The analysis focuses on three questions: Where do users drop off in the funnel? Which traffic sources bring high-intent visitors? How do device usage and engagement patterns relate to conversion?
Google Merchandise Store via BigQuery
The data comes from the Google Analytics Sample E-commerce dataset, publicly available through Google BigQuery. It contains anonymized interaction data from the real Google Merchandise Store, a retail site selling Google-branded products like apparel, accessories, and stationery.
The dataset is structured at the hit level: each row represents a single user interaction, a pageview, a product click, an add-to-cart event, or a transaction. These hits belong to sessions, and sessions belong to users.
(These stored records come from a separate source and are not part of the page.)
Relaxed structures: InGa2Al2P5

Biaxial strain was applied to InGa2Al2P5 in the (010) plane. Positive strain is tensile. Indices refer to the conventional cell of the ordered crystal (Imm2). On the tetragonal axes of the simpler crystal in which Al and Ga aren't told apart, (010) is of the type {100}. The atoms and the rest of the lattice relaxed, so that the only stress is the imposed one.

InGa2Al2P5 (Imm2), -1.2% biaxial strain in the (010) plane, relaxed in LDA (VASP):
{"group": "Imm2", "cell": {"a": 3.84, "b": 3.923, "c": 27.2}, "sites": [["Al", "2b", 0, 0.5, 0.4042], ["Al", "2b", 0, 0.5, 0.5982], ["Ga", "2b", 0, 0.5, 0.0013], ["Ga", "2b", 0, 0.5, 0.1952], ["In", "2b", 0, 0.5, 0.7994], ["P", "2a", 0, 0, 0.1475], ["P", "2a", 0, 0, 0.357], ["P", "2a", 0, 0, 0.5503], ["P", "2a", 0, 0, 0.7435], ["P", "2a", 0, 0, 0.9535]]}

InGa2Al2P5 (Imm2), -2.4% biaxial strain in the (010) plane, relaxed in LDA (VASP):
{"group": "Imm2", "cell": {"a": 3.793, "b": 3.957, "c": 26.869}, "sites": [["Al", "2a", 0, 0, 0.4039], ["Al", "2a", 0, 0, 0.5978], ["Ga", "2a", 0, 0, 0.0009], ["Ga", "2a", 0, 0, 0.1947], ["In", "2a", 0, 0, 0.799], ["P", "2b", 0, 0.5, 0.1478], ["P", "2b", 0, 0.5, 0.3575], ["P", "2b", 0, 0.5, 0.5507], ["P", "2b", 0, 0.5, 0.7438], ["P", "2b", 0, 0.5, 0.9539]]}

InGa2Al2P5 (Imm2), -3.6% biaxial strain in the (010) plane, relaxed in LDA (VASP):
{"group": "Imm2", "cell": {"a": 3.747, "b": 3.995, "c": 26.539}, "sites": [["Al", "2b", 0, 0.5, 0.4035], ["Al", "2b", 0, 0.5, 0.5973], ["Ga", "2b", 0, 0.5, 0.0005], ["Ga", "2b", 0, 0.5, 0.1942], ["In", "2b", 0, 0.5, 0.7985], ["P", "2a", 0, 0, 0.1481], ["P", "2a", 0, 0, 0.3582], ["P", "2a", 0, 0, 0.5512], ["P", "2a", 0, 0, 0.7441], ["P", "2a", 0, 0, 0.9543]]}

Key fields include:
- Traffic acquisition (channel, source, campaign)
- Device information (desktop, mobile, tablet)
- Navigation behavior (pageviews, time on site)
- Product interactions (impressions, clicks, add-to-cart)
- Transactions and revenue
Because the raw data contains millions of hit-level events, BigQuery was used to query and aggregate the data before bringing it into Python for analysis.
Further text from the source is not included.